Jesse Stern doesn't look like I expect. I expected the writer of Call of Duty 4: Modern Warfare, Modern Warfare 2 and the ultra-popular television show NCIS to be some kind of special forces veteran - shaven-headed with scars from close-call bullet wounds. Not quite. Stern is sporting wavy hair, a deep tan, a T-shirt, board shorts and flip flops. He looks like the kind of laid-back guy I'd expect to see on a beach back in Australia.
My goal for our meeting was simple: I wanted to find out how you can take a bunch of guns and explosions and make people care about them. Call of Duty 4 shocked the gaming world by injecting a blockbuster story and believable characters into a first-person shooter. When Stern and I spoke, Modern Warfare 2 was still on the way - but the sequel turned out to be plenty shocking in its own right.

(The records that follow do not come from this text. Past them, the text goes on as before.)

Calculated properties

Crystal & Space group & Functional & Remark & Result \\
\hline
trigonal ordered In$_{0.75}$Al$_{0.25}$P & P3m1 & PET-OMAD-S (machine-learned potential) & - & mean lattice thermal conductivity at 300 K 29.68 W/(m K); lattice thermal conductivity across the c axis at 300 K 33.12 W/(m K); lattice thermal conductivity along the c axis at 300 K 22.80 W/(m K); mean lattice thermal conductivity at 300 K with a single isotope of each element 29.79 W/(m K) \\
triclinic MnGeF$_6$ & P$\bar{1}$ & HISS & doubtful & hole mass (harmonic mean over directions) 2.529 m_e \\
{"formula": "pristine RuAl(110)", "case": "C atom (bonded to H, 2 C and Co; one of 5 alike) of intact adsorbed CoCp(CO)2, θ = 1.00 nm⁻²", "xc": "r2SCAN on r2SCAN+rVV10 geometries", "atoms-in-molecules (AIM) charge on C in the ground state [e]": -0.14, "Bader atomic charge q(C) in the core-hole final state, hole charge counted [e]": -1.26, "adsorbate's uptake of Bader electrons in response to core ionisation (overstates the charge transfer)": 0.74, "difference between the highest and lowest initial-state C 1s shifts of like atoms [eV]": 0.23}
{"formula": "pristine AlN(10-10)", "case": "C atom (bonded to 3 H and C) of intact adsorbed EtSH, θ = 1.08 nm⁻²", "xc": "r2SCAN on r2SCAN+rVV10 geometries", "remark": "at best metastable, as a reacted form is lower", "atoms-in-molecules (AIM) charge on C in the ground state [e]": 0.01, "Bader atomic charge q(C) in the core-hole final state, hole charge counted [e]": -1.11, "adsorbate's uptake of Bader electrons in response to core ionisation (overstates the charge transfer)": 0.13}
{"formula": "hydroxylated α-Al2O3(0001), with 15.3 bridging OH per nm²", "case": "C atom (in CH3O3S, which has no bond to the surface; bonded to 3 H and S) of reacted MeSO3H (split into CH3O3S (with no bond to the surface) and H (on O)), coverage 0.73 per nm²", "xc": "r2SCAN on r2SCAN+rVV10 geometries", "remark": "other products may be lower", "atoms-in-molecules (AIM) charge on C in the ground state [e]": -0.15, "Bader atomic charge q(C) in the core-hole final state, hole charge counted [e]": -1.19, "adsorbate's uptake of Bader electrons in response to core ionisation (overstates the charge transfer)": 0.08}
{"formula": "Ru(0001) with 1 ML of H in fcc sites", "case": "C atom (in C10H31N5Ta, which has no bond to the surface; bonded to 3 H and N; one of 10 alike) of reacted Ta(NMe2)5 (turned into C10H31N5Ta (with H from the slab, with no bond to the surface)), θ = 0.99 nm⁻²", "xc": "r2SCAN on r2SCAN+rVV10 geometries", "remark": "other products may be lower; the hole is probably overscreened in this small cell; a charge-transfer final state, so the main line may lie higher", "Bader atomic charge q(C) in the core-hole final state, hole charge counted [e]": -0.78, "adsorbate's uptake of Bader electrons in response to core ionisation (overstates the charge transfer)": 0.66}
{"formula": "OH-terminated amorphous HfO2 (6.7 OH nm⁻²)", "case": "C atom (bonded to H and 2 C) of intact adsorbed acetylacetone (enol), θ = 0.84 nm⁻²", "xc": "r2SCAN on r2SCAN+rVV10 geometries", "remark": "one small patch, and a learned potential made the glass", "atoms-in-molecules (AIM) charge on C in the ground state [e]": 0.06, "Bader atomic charge q(C) in the core-hole final state, hole charge counted [e]": -1.23, "adsorbate's uptake of Bader electrons in response to core ionisation (overstates the charge transfer)": 0.11}
{"formula": "gaseous ethanol (EtOH)", "case": "C atom (bonded to 2 H, O and C), gas phase, single molecule", "xc": "r2SCAN on r2SCAN+rVV10 geometries", "atoms-in-molecules (AIM) charge on C in the ground state [e]": 0.55, "Bader atomic charge q(C) in the core-hole final state, hole charge counted [e]": -0.56}
{"formula": "Ir(111), with a quarter layer of O in fcc hollows (2×2)", "case": "C atom (bonded to 3 H and N; one of 3 alike) of intact adsorbed NMe3, coverage 0.98 per nm²", "xc": "r2SCAN on r2SCAN+rVV10 geometries", "atoms-in-molecules (AIM) charge on C in the ground state [e]": 0.27, "Bader atomic charge q(C) in the core-hole final state, hole charge counted [e]": -0.82, "adsorbate's uptake of Bader electrons in response to core ionisation (overstates the charge transfer)": 0.33}
{"formula": "Si3N4(0001) (β phase, NH2: 6.0 nm⁻², NH: 6.0 nm⁻²)", "case": "C atom (in C4H11NSi; bonded to 3 H and C; one of 2 alike) of the adsorbed product of the step N-SiH2(NEt2)* + H → N-SiH2(NEtCHMe)* + H2 (earlier: SiH2(NEt2)2 binds at N-H and loses NEt2 as HNEt2), θ = 0.67 nm⁻²", "xc": "r2SCAN on r2SCAN+rVV10 geometries", "remark": "the product may have lower forms", "atoms-in-molecules (AIM) charge on C in the ground state [e]": 0.00, "Bader atomic charge q(C) in the core-hole final state, hole charge counted [e]": -1.09, "adsorbate's uptake of Bader electrons in response to core ionisation (overstates the charge transfer)": 0.08, "difference between the highest and lowest initial-state C 1s shifts of like atoms [eV]": 0.13}
{"formula": "gaseous acetylacetone (enol) (Hacac)", "case": "C atom (bonded to O and 2 C; C-O 1.25 Å, C-C 1.43 to 1.50 Å), isolated molecule", "xc": "r2SCAN on r2SCAN+rVV10 geometries", "atoms-in-molecules (AIM) charge on C in the ground state [e]": 0.87, "Bader atomic charge q(C) in the core-hole final state, hole charge counted [e]": -0.29}
{"formula": "bare NiSi(010), in the setting Pnma, whose b is the shortest axis", "case": "C atom (in C2F3O; bonded to 3 F and C) of reacted CF3COOH (split into OH (on Si) and C2F3O (on Ni and Si)), coverage 0.89 per nm²", "xc": "r2SCAN on r2SCAN+rVV10 geometries", "remark": "the thin slab distorts; the surface is metastable, as it has a lower form; other products may be lower", "atoms-in-molecules (AIM) charge on C in the ground state [e]": 1.80, "Bader atomic charge q(C) in the core-hole final state, hole charge counted [e]": 0.79, "adsorbate's uptake of Bader electrons in response to core ionisation (overstates the charge transfer)": 0.62}
{"formula": "pristine rhodium (111) substrate", "case": "C atom (in C2H6Si; bonded to 3 H and Si; one of 2 alike) of reacted SiMe3Cl (split into C2H6Si (on Rh), CH3 (on Rh) and Cl (on Rh)), θ = 1.01 nm⁻²", "xc": "r2SCAN on r2SCAN+rVV10 geometries", "remark": "other products may be lower", "atoms-in-molecules (AIM) charge on C in the ground state [e]": -0.74, "Bader atomic charge q(C) in the core-hole final state, hole charge counted [e]": -1.38, "adsorbate's uptake of Bader electrons in response to core ionisation (overstates the charge transfer)": 0.73, "difference between the highest and lowest initial-state C 1s shifts of like atoms [eV]": 0.12}
{"formula": "Mo(110), with half a layer of O in threefold hollows (2×1)", "case": "C atom (bonded to 3 H and Si; one of 3 alike) of intact adsorbed SiMe3Cl, coverage 0.89 per nm²", "xc": "r2SCAN on r2SCAN+rVV10 geometries", "remark": "at best metastable, as a reacted form is lower; the hole is probably overscreened in this small cell", "Bader atomic charge q(C) in the core-hole final state, hole charge counted [e]": -1.44, "adsorbate's uptake of Bader electrons in response to core ionisation (overstates the charge transfer)": 0.24}
{"formula": "(0001)-oriented wurtzite-phase ZnO, surface-hydroxylated to 5.6 bridging OH groups/nm²", "case": "C atom (in C2H6Al; bonded to 3 H and Al; C-Al 2.00 Å) of reacted AlMe2Cl (split into C2H6Al (on O) and Cl (on Zn)), θ = 0.92 nm⁻²", "xc": "r2SCAN on r2SCAN+rVV10 geometries", "remark": "the slab has an unscreened polarization field; other products may be lower", "atoms-in-molecules (AIM) charge on C in the ground state [e]": -0.70, "Bader atomic charge q(C) in the core-hole final state, hole charge counted [e]": -1.32, "adsorbate's uptake of Bader electrons in response to core ionisation (overstates the charge transfer)": 0.17}
{"formula": "4H-silicon carbide", "sg": "P6_3mc", "case": "Ga at the Si position (Ga(Si)), 4H polytype, charge -1, on the Si site with 4 C at 1.89 to 1.90 Å, atom: C with 3 Si at 1.84 to 1.85 Å and 1 Ga at 2.00 Å, 2.0 Å from the defect", "xc": "DFT (r2SCAN)", "QTAIM atomic charge of C in the ground state [e]": -2.56, "Bader charge difference Δq of C (defective minus pristine crystal) [e]": 0.21}
{"formula": "amorphous SiO2 with 4.1 Si-CH3 per nm²", "case": "C atom (in a molecule with no bond to the surface; bonded to H and 2 C; one of 5 alike) of intact adsorbed aniline, coverage 0.69 per nm²", "xc": "r2SCAN on r2SCAN+rVV10 geometries", "remark": "one small patch, and a learned potential made the glass", "atoms-in-molecules (AIM) charge on C in the ground state [e]": -0.18, "Bader atomic charge q(C) in the core-hole final state, hole charge counted [e]": -1.28, "adsorbate's uptake of Bader electrons in response to core ionisation (overstates the charge transfer)": 0.07, "difference between the highest and lowest initial-state C 1s shifts of like atoms [eV]": 0.29}
{"formula": "OH-terminated amorphous InGaZnO4 (6.9 OH nm⁻²)", "case": "C atom (bonded to 3 H and Al; C-Al 1.97 Å) of intact adsorbed AlMe2Cl, θ = 0.86 nm⁻²", "xc": "r2SCAN on r2SCAN+rVV10 geometries", "remark": "one small patch, and a learned potential made the glass; the surface is metastable, as it has a lower form; a bond of the surface opens", "atoms-in-molecules (AIM) charge on C in the ground state [e]": -0.75, "Bader atomic charge q(C) in the core-hole final state, hole charge counted [e]": -1.35, "adsorbate's uptake of Bader electrons in response to core ionisation (overstates the charge transfer)": 0.10}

Stern's role in the original Modern Warfare began long after the developers had started crafting levels and character models. "In Call of Duty 4 they had a scenario already," Stern says. "They had the levels built and everything laid out. Then they hit a wall in terms of how to tell the story, and that was when they started talking to writers.
"I came in and pitched, 'Here's what I would do. I like this; I'd do more of that. I don't think this is working all that well - instead I'd put one of these in here.' A few months later, Infinity Ward called up again and said, 'We're ready for you.' From that point on, I was the story specialist."
Each level of Modern Warfare was like an episode of a TV show, Stern tells me, and each game like a season. "There are a million ways of telling a story," Stern says. "With NCIS, I love to mess with our format by using flashbacks and scrambling the narrative. Doing a television show, you don't just look at each episode - you look at each episode as it's going to have bits of the whole season.
"We don't do many serialized storylines. The elements of our story that are serialized are our characters. You don't need to see every episode to know what's going on, but if you do, you're going to get a lot more out of it. You'll enjoy it more. That's how you build a good season: by sprinkling those serialized elements throughout."
According to Stern, writing a videogame is similar. Each level is just a piece of the puzzle, and making it click is as easy as shuffling cards.
"This is a level where you do such and such - how does that relate to the next level?" he says. "To me they're like note cards. To everyone else they're months and months of hard labor - but to me they're note cards, and you can just move them around and say, 'What if we put this level here? Okay, you'll have to get a thing.' That will just be a 'thing' for months, and then finally it turns into 'something.' How about it's a guy? How about it's a clipboard, or a bomb? You build it up, and it's funny how it develops and turns into a story."